**Work request**
Which lines below contain the word "measured"? Copy each of them.

**Records for processing**
Task: estimate the DFT-PBEsol result for the (110) surface of chalcopyrite AgGaSe2 (I-42d) (8.4 Å film).
Answer: ionization energy 5.68 eV

Task: estimate the r2SCAN+rVV10 result for As(Te) (site 1 of 6) in W2SeTe3 (Pm) (1 in 12).
Answer: density of states within about 0.4 eV of the Fermi level 0.281 states/eV per atom

Q: What does PW91 give for the (0 1 0) W3Mo2 surface (Fmmm) (4.5 Å film)?
A: The theoretical band gap is 0.00 eV.

Task: estimate the DFT-r2SCAN result for V2MoRu (Fm-3m).
Answer: theoretical band gap 0.00 eV

Q: What does DFT-PBE give for the (100) surface of Au2Cu2InSn (I4mm) (4.0 Å film)?
A: The density of states within about 0.2 eV of the Fermi level is 0.452 states/eV per atom.

Q: What does DFT-PBE give for the (11-20) NaYbS2 surface (R-3m) (3.9 Å film) (remark: 4f levels left out)?
A: The ionization energy is 5.78 eV.

Task: estimate the WC result for KNaSb2O6 (R3) (remark: doubtful: it includes the strain energy of another functional's geometry).
Answer: energy of mixing from NaSbO3 and KSbO3 in the R-3 structure 13.51 meV/atom

Task: estimate the DFT-r2SCAN result for FeSi-type PtAl (remark: doubtful).
Answer: density of states within about 0.2 eV of the Fermi level 0.166 states/eV per atom

Task: estimate the DFT-PBEsol result for the (0 1 0) monoclinic NaOH surface (6.7 Å film).
Answer: ionization energy 4.13 eV

Task: estimate the PBE0@PBE result for V(Sn)⁰ in a sheet of ZrSn2S6 (27-atom cell) (remark: doubtful).
Answer: ionization energy 7.17 eV

Q: What does BLYP give for Mo(W) in W2B (I4/mcm) (under -2% of biaxial strain in the (001) plane, 1 in 16) (remark: doubtful: it includes the strain energy of another functional's geometry)?
A: The substitution energy is -0.13 eV.

Q: What does DFT-PBEsol give for C(i)⁰ in Ti3Co3Ge2Si (P3) (27-atom cell, from the pure elements)?
A: The defect formation energy is 0.80 eV.

Q: What does MACE-MPA-0 (machine-learned potential) give for Sn3PbGe4Si4 (Cm)?
A: The bulk modulus is 59 GPa.

Q: What does PET-MAD-S 1.6 (machine-learned potential) give for Ir3Pt (P63/mmc)?
A: The energy of formation is 0.14 eV/atom.

Task: estimate the DFT-PBE result for the (1 1 0) Au surface (7.2 Å film).
Answer: density of states within about 0.2 eV of the Fermi level 0.321 states/eV per atom

Q: What does LAK give for the (11-20) PbS surface (P63mc) (8.2 Å film) (remark: doubtful: it includes the strain energy of another functional's geometry)?
A: The surface energy is 0.31 J/m2.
{"compound": "CuPd₈Y₃", "space_group": "No. 160", "method": "DFT (r2SCAN)", "λ_dip (reflectance) [nm]": 700, "reflectance at the dip [%]": 51}
{"compound": "ordered V₂W₀.₅Mo₀.₅", "space_group": "No. 216", "method": "DFT (r2SCAN)", "λ_dip (reflectance) [nm]": 700, "reflectance at the dip [%]": 57}
{"compound": "ordered CuGe₀.₅Si₀.₅Te₂", "space_group": "No. 42", "method": "r2SCAN+rVV10", "λ_dip (reflectance) [nm]": 630, "reflectance at the dip [%]": 36}
{"compound": "LiMg₃Rh₂", "space_group": "No. 164", "method": "DFT (r2SCAN)", "λ_dip (reflectance) [nm]": 420, "reflectance at the dip [%]": 48}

DFT results

With DFT (r2SCAN), we obtain for Hf-site Ta in Hf4RuRh3 [No. 139] (sublattice concentration 1/16) a lattice constant a of 4.513 Å, a lattice constant c of 13.39 Å, a mean distance from the doped site to its 14 nearest neighbours of 2.975 Å and a change in volume per atom of -0.429 %.
Calculations on Li-site Hg in LiAlPb2O6 [No. 146] (sublattice concentration 1/4) with DFT (r2SCAN) yield a lattice constant a of 5.379 Å, a lattice constant c of 14.43 Å, a mean distance from the doped site to its 3 nearest neighbours of 2.193 Å and a change in volume per atom of 5.244 %.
When NaYIn2Cl6 (R3, No. 146) is calculated with GGA-PBEsol, the cell volume per atom is 28.9 Å3/atom.
We ran r²SCAN on Ti2Ru3Sn (P-3m1) and found that its cell volume per atom is 15.0 Å3/atom.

Calculated properties

r²SCAN gives Zn₂SeTe [Pmm2] a mass density of 5.477 g/cm3, a mean NN distance of 2.531 Å, a length of lattice vector a of 4.176 Å, a b lattice parameter of 4.176 Å, a lattice parameter c of 17.59 Å and a ⟨dNN⟩ (Zn site, 4-fold coordination) of 2.553 Å.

With rev-vdW-DF2, we obtain for the band of the symmetric Mo-O stretch of O bonded to Mo (one mode per cell) at the reacting site after the step Si-H* + MoO2Cl2 → Si-MoO2Cl* + HCl on Si(111), with one H on each top Si atom (1.2 nm² cell) (remark: the product may have lower forms) an average bond length for the stretching mode of 1.700 angstrom. Calculations on the band of the Hf-N stretch of N bonded to two C and Hf (mixed with the rock of CH3 bonded to N; one mode per cell) at the reacting site before the step O-Hf(C5H5)(NMe2)2* → O-HfH(C5H5)(NMe2)* + MeN=CH2 (earlier: HfCp(NMe2)3 binds at O-H and loses NMe2 as HNMe2) on (101)-oriented alpha-cristobalite SiO₂ with 4.9 Q3 Si-OH surface sites per nm² (1.6 nm² cell) with rev-vdW-DF2 yield an average bond length for the stretching mode of 2.021 angstrom.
Calculated properties

According to B3LYP-D4/C-PCM with 12 explicit outer waters, [Sn(NH₂OH)(OH)₄(H₂O)] in aqueous solution (octahedral, singlet, ligand bound by 1 amine N, protonated at O on N; ligand, in any protonation state: hydroxylamine) has an avg. d(Sn–N_amine) of 2.295 Å, a mean tin–oxygen distance for coordinated OH⁻ of 2.053 Å, a Sn–water bond distance (avg.) of 2.201 Å, a total number of HBs donated to the outer solvating waters of 7 and a no. of H-bonds accepted from outer H₂O of 7.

Calculated properties

r2SCAN run on AcAs (Fm-3m), no spin finished: volume = 33.4 Å³ per atom
r2SCAN run on BiMg16Zr7O32 (P2/m) finished: volume = 13.0 Å³ per atom
r2SCAN run on Pb3Zr6C4 (R3m) finished: volume = 17.9 Å³ per atom
r2SCAN run on MgLa3LiO6 (R-3c) finished: volume = 13.5 Å³ per atom
HSE06 run on BaLiP (P63/mmc) finished: volume = 25.4 Å³ per atom
r²SCAN+rVV10 run on PbHg4Mg8Sr5As12 (C2/m) finished: volume = 24.9 Å³ per atom
r²SCAN+rVV10 run on WSb11As12Te36 (Pm) finished: volume = 31.1 Å³ per atom
r²SCAN+rVV10 run on Zn3La2Cl12 (C2/c) finished: volume = 25.1 Å³ per atom
r²SCAN+rVV10 run on In8SbP7 (F-43m) finished: volume = 26.5 Å³ per atom
r2SCAN run on SrCa2SbI3 (P4/mmm) finished: volume = 39.0 Å³ per atom
r2SCAN run on HgMo3Te3 (P63/m) finished: volume = 28.2 Å³ per atom
r²SCAN+rVV10 run on antiperovskite Mg3AsN finished: volume = 14.8 Å³ per atom
r²SCAN+rVV10 run on RbWO3 (Pm-3m) finished: volume = 12.4 Å³ per atom
r²SCAN+rVV10 run on pentlandite nonacobalt octasulfide finished: volume = 13.3 Å³ per atom; vs measured: volume = 14.39 Å³/atom (diffraction)
r²SCAN+U run on TiV9O25 (P1) finished: volume = 13.0 Å³ per atom
r2SCAN run on AuPt5Ni26Ge29Si2B (Pm) finished: volume = 13.7 Å³ per atom
HSE06 run on CdGa2O4 (Pnma) finished: volume = 10.2 Å³ per atom
r2SCAN run on Hf4AsN4Te (Cmmm) finished: volume = 17.0 Å³ per atom
r2SCAN run on BeCu6Er6Si5 (P31m) finished: volume = 17.7 Å³ per atom
r²SCAN+rVV10 run on Sc4SbAs3 (Pmm2), spin-unpolarized finished: volume = 22.0 Å³ per atom
r²SCAN+rVV10 run on Sn2Ge7Si6 (C2221) finished: volume = 23.2 Å³ per atom
r2SCAN run on La3Ca2Ge3 (P63/mcm) finished: volume = 29.4 Å³ per atom
r2SCAN run on lithium tungsten oxide (Pnma) finished: volume = 11.8 Å³ per atom; vs measured: Li2WO4 (C2/c): volume = 10.36 Å³/atom (diffraction)
r2SCAN run on V6Sc3C8 (P31m) finished: volume = 10.5 Å³ per atom
r²SCAN+rVV10 run on InPt2La2 (P4/mbm) finished: volume = 24.4 Å³ per atom
r2SCAN run on Ti4CoGa (P4/mcc), no spin finished: volume = 15.7 Å³ per atom
r²SCAN+rVV10 run on Ag2Pt2Ni3 (R-3m) finished: volume = 13.8 Å³ per atom
r²SCAN+rVV10 run on Cd2BaAs2 (I4/mmm) finished: volume = 26.1 Å³ per atom
r2SCAN run on VMgO2 (P2/m) finished: volume = 9.6 Å³ per atom
r²SCAN+rVV10 run on MgLa3O (Pm-3m) finished: volume = 26.6 Å³ per atom
r2SCAN run on MoGeSi (P4/nmm) finished: volume = 14.2 Å³ per atom
r2SCAN run on Mo2Hf2SiO12 (Pbcn) finished: volume = 17.4 Å³ per atom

Calculated properties

Calculations on C15H17N3O3 (No. 2) with r²SCAN+rVV10 yield an energy above hull of 186 meV/atom, a cohesive energy of 4.90 eV/atom and a density of 1.40 g/cm³.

Simulation summary

formula, method, ideal work of separation (W_sep) [J/m^2], shortest interatomic distance across the interface [Å], Φ(film) − Φ(substrate) [eV]
Nb(110) with a CoB(210) overlayer, r²SCAN+rVV10, 4.94, 2.16, 0.66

Calculated properties

According to PET-OMAD-S (machine-learned potential), ordered InAs₀.₅Sb₀.₅ (P3m1) has a shear modulus (Hill average) of 19.94 GPa, a Young's modulus (Hill average) of 52.15 GPa, an elastic constant C11 of 71.32 GPa, an elastic constant C12 of 34.52 GPa, an elastic constant C13 of 26.83 GPa and an elastic constant C33 of 87.69 GPa. According to GGA-PBE, the (111) surface of Co (Fm-3m) (6.1 Å film) has a surface energy of 2.1 J/m². In experiments on Co (Fm-3m), the mean surface energy is 1.95 J/m² (solid-vapour, near melting point). According to DFT-LDA, Ni₄InSb (P6̄m2) (remark: doubtful: it includes the strain energy of another functional's geometry) has a formation energy of 0.0 eV per atom. At the r2SCAN meta-GGA level, ThReB₄ (Cmmm) shows a lattice constant a of 7.479 Å, a lattice constant b of 9.571 Å and a lattice constant c of 3.739 Å. At the GGA-PBE level, a (10-10) film of NbN (about 8 Å thick, with Ta for the outermost Nb) shows a mean distance to the nearest neighbour of 2.149 Å, a height between the outermost atoms of 6.431 Å and a distance from a replaced site to the nearest atom of the rest of the film of 2.117 Å. According to r2SCAN meta-GGA, ordered Ta₀.₅Nb₀.₅ (Pm3̄m) has a transverse speed of sound in a polycrystal of 2.033 km/s and an elastic Debye temperature of 259.7 K. In experiments on Ta0.5Nb0.5 (alloy, Im-3m), the Debye temperature is 261 K. According to GGA-PBEsol, a hafnium dopant on a titanium site (Hf_Ti) in C54 TiSi₂ (substitution level 1/12) has a lattice constant a of 4.783 Å, a lattice constant b of 8.211 Å, a lattice constant c of 8.535 Å, a mean distance from the doped site to its 10 nearest neighbours of 2.715 Å and a change in volume per atom of 1.287 %. According to GGA-PBEsol, a neutral Mg-on-Li antisite (site 1 of 6) in Li11Mg (P-6m2) (48-atom cell) has a density of states within about 0.4 eV of the Fermi level of 0.445 states/eV per atom. At the MACE-MPA-0 (machine-learned potential) level, Ta₂WN₃ (R32) shows a volume of 10 Å³ per atom. According to GGA-PBE, NaCrO₂ (C2/m) has a largest spin moment on one atom of 2.733 μB. At the GGA-PBE level, the (010) surface plane of Cu₃AlIn₂O₆ (C2/m) (film thickness 9.5 Å) shows an electron affinity of 3.7 eV. At the PET-OMat-S (machine-learned potential) level, the (001) surface plane of WGe₂ (I4/mmm) (film thickness 4.1 Å) shows a surface energy of 1.3 J/m². At the DFT-LDA level, a cadmium dopant on a magnesium site (Cd_Mg) (site 3 of 3) in LiMg₇ (P6̄m2) (+0.5% (0001) epitaxial strain, dopant fraction 1/21) (remark: doubtful: it includes the strain energy of another functional's geometry) shows a substitution energy of -0.3 eV. At the GGA-PBE level, a neutral chlorine vacancy (V_Cl) in vacancy-ordered double perovskite Rb₂TeCl₆ (cell size N_atoms = 36) shows a mean outward shift of the defect site's first shell of neighbours of -0.339 Å and a largest shift of a host atom of 0.339 Å. At the GGA-PBE level, the (111) surface of L12 MnNi3 (Pm-3m) (4.1 Å film) shows a work function of 4.7 eV. At the PBE+D3(BJ) level, the (112̄0) surface plane of ordered Ga₀.₆Al₀.₄As₀.₆Sb₀.₄ (R3m) (film thickness 4.1 Å) shows an ionization energy of 5.1 eV.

**Expected output**
r²SCAN+rVV10 run on pentlandite nonacobalt octasulfide finished: volume = 13.3 Å³ per atom; vs measured: volume = 14.39 Å³/atom (diffraction)
r2SCAN run on lithium tungsten oxide (Pnma) finished: volume = 11.8 Å³ per atom; vs measured: Li2WO4 (C2/c): volume = 10.36 Å³/atom (diffraction)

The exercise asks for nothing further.